In this Python functions post, the goal is to get you the expertise required to get started and work with functions using Python.

Why We Need Python Functions?

Functions manage the inputs and outputs in computer programs. Programming languages are designed to work on data and functions are an effective way to manage and transform this data.

The modifications are generally done to drive outcomes like performing tasks and finding results. And, the set of operations or instructions required to do so comes from logically functional blocks of code that can be reused independently from the main program.

In fact, the main code is also a function, just a very important one. Every other function is logically aligned and maintained to functionally execute from your main code. But, if the function has not been defined, you’ll just have to define one yourself before using it. This is because the definition lists the steps of its operation.

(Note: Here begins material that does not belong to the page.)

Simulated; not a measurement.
{"formula": "LaScPt2Si2", "space_group": "P-3m1", "property": "orbital make-up of the electronic states", "method": {"name": "r²SCAN, with Löwdin's projections of the states", "program": "our DFT code", "known_error": "In our tests on 61 crystals, our DFT code and VASP agreed within 0.05 eV on a centre and 1 point on a share nine times in ten, but another choice of orbitals often changes a share by 10 to 60% of itself, and typically moves a centre by 0.1 eV, or by 0.3 for an early metal's d and 0.7 for a metal's p."}, "notes": ["Our DFT code projects the states on free atoms' orbitals, made orthogonal by Löwdin's method, and our own script averages over energy, so counts and shares are approximate.", "A shell's centre is the mean energy of the middle 80% of its filled states, over all its element's atoms, and its marks are the means around their 10% and 90% points. Its count includes its share of the bonds, so a formally empty shell has one too.", "Energies are from the Fermi level, and states are counted down to −12 eV, or −17 for La 5d, Sc 3d and Si 3p. A shell may have gaps between its marks, so its centre is a mean and needn't be a level. Weight in a distant band can pull a mark far out, and the centre too.", "Densities of states are of both spins, and are converged to about 5%, except beside narrow peaks and in dips. Those at the Fermi level are averaged over about 0.1 eV, so beside a steep edge they take in its tail.", "The rest of the states lies in shells that aren't named, such as most elements' outer s, or in no orbital, as between the atoms. Most metals' empty p shells aren't projected on, so their neighbours' counts and shares take in part of that weight.", "The d shells of La and Sc are wide enough to take in part of the neighbours' states, so their weight in the filled states and at the Fermi level can be too high.", "The f shell of La is empty in the free atom, so its count is mixed in from other states, and its weight in the filled states and at the Fermi level depends much on the projection.", "These states are calculated without spin–orbit coupling, which would split Pt 5d."], "values": {"filled_shells": {"La 5d": {"electrons_per_atom": 2.0, "centre_eV": -2.55, "lower_mark_eV": -6.9, "upper_mark_eV": -0.3}, "La 4f": {"electrons_per_atom": 0.2, "centre_eV": -1.88, "lower_mark_eV": -5.0, "upper_mark_eV": -0.3}, "Sc 3d": {"electrons_per_atom": 1.9, "centre_eV": -2.87, "lower_mark_eV": -7.2, "upper_mark_eV": -0.5}, "Pt 5d": {"electrons_per_atom": 8.9, "centre_eV": -3.97, "lower_mark_eV": -5.6, "upper_mark_eV": -2.2}, "Si 3p": {"electrons_per_atom": 3.0, "centre_eV": -3.29, "lower_mark_eV": -5.9, "upper_mark_eV": -0.6}}, "states_at_the_fermi_level_per_eV_per_atom": 0.34, "mean_states_per_eV_per_atom_in_ranges_from_the_fermi_level": {"−1.5 to 0 eV": 0.53, "−0.3 to 0 eV": 0.39, "0 to 0.3 eV": 0.32, "0 to 1.5 eV": 0.5}, "shares_at_the_fermi_level_percent": {"Si 3p": 28, "La 5d": 27, "Pt 5d": 19, "Sc 3d": 15, "La 4f": 3, "the rest": 7}, "states_at_the_fermi_level_per_eV_per_atom_of_its_element": {"La 5d": 0.55, "La 4f": 0.069, "Sc 3d": 0.31, "Pt 5d": 0.19, "Si 3p": 0.28}}, "structure": {"cell": {"a": 4.298, "c": 7.219}, "sites": [["La", "1a", 0, 0, 0], ["Sc", "1b", 0, 0, 0.5], ["Pt", "2d", "1/3", "2/3", 0.3085], ["Si", "2d", "1/3", "2/3", 0.6999]], "relaxed_in": "r²SCAN", "starting_structure": "a calculated one from the Alexandria database"}, "ground_state": {"method": "r²SCAN", "program": "our DFT code", "energy_above_hull_meV_per_atom": 9, "magnetic_order": "none"}, "notes_on_the_results": {"notes": ["Within 1.5 eV of the Fermi level the density of states, per eV and atom and averaged over about 0.1 eV, is highest (1.00) at +1.05 eV. It stays above half of that from +0.88 to +1.38 eV. Within 1.5 eV of the Fermi level it is lowest (0.32) at +0.15 eV."]}, "run_times": {"this_property": ["Our DFT code, r²SCAN single point with density of states (6 atoms, 500 k-points, 2,916-point k-mesh for the density of states): 12 s on 16 vCPUs (AMD EPYC)."]}}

 logically-aligned-and-maintained

Would you rather write a single piece of code 10 times or just once and use it 10 times?

So, functions are nothing but tasks that a user wants to perform. But, defining it once with a name will let you reuse that functionality without making your main programs look too scary. This drastically reduces lines of code and even makes debugging easier.

We’ll be getting into that shortly, but the first reason behind why we use functions is because of their reusability. The fact that even complex operations could be put together as singular tasks that would run with just a call by its name is what has made code today so much clearer as well.

Every programming language lets you create and use these functions to perform various tasks with just a call. And, you could call it any number of times without having to worry about logically structuring its code into your main code every single time.

repeat-your-self-functions

Say, you have a television that stores many channels on it, receives their digital radio broadcasts, converts them into what we watch, while also giving us additional options for a variety of other features as well.

But that doesn’t mean there is someone logically scripting the lines of codes for what you watch every time you turn on your tv or flip a channel. Rather, functions for each task have been logically defined once and keep getting reused time and again according to the features you try to use.

All of this happens by calling different functions as many times as needed from the main function that is running. So, even if you’re turning the volume up or down, its defined function is being called repeatedly.

And, having a system operating the main code to keep calling these functions as and when needed has also made designing and innovating upon it easier.

The important thing to note is that whenever this function is called, it executes its tasks depending on the instructions specified in it.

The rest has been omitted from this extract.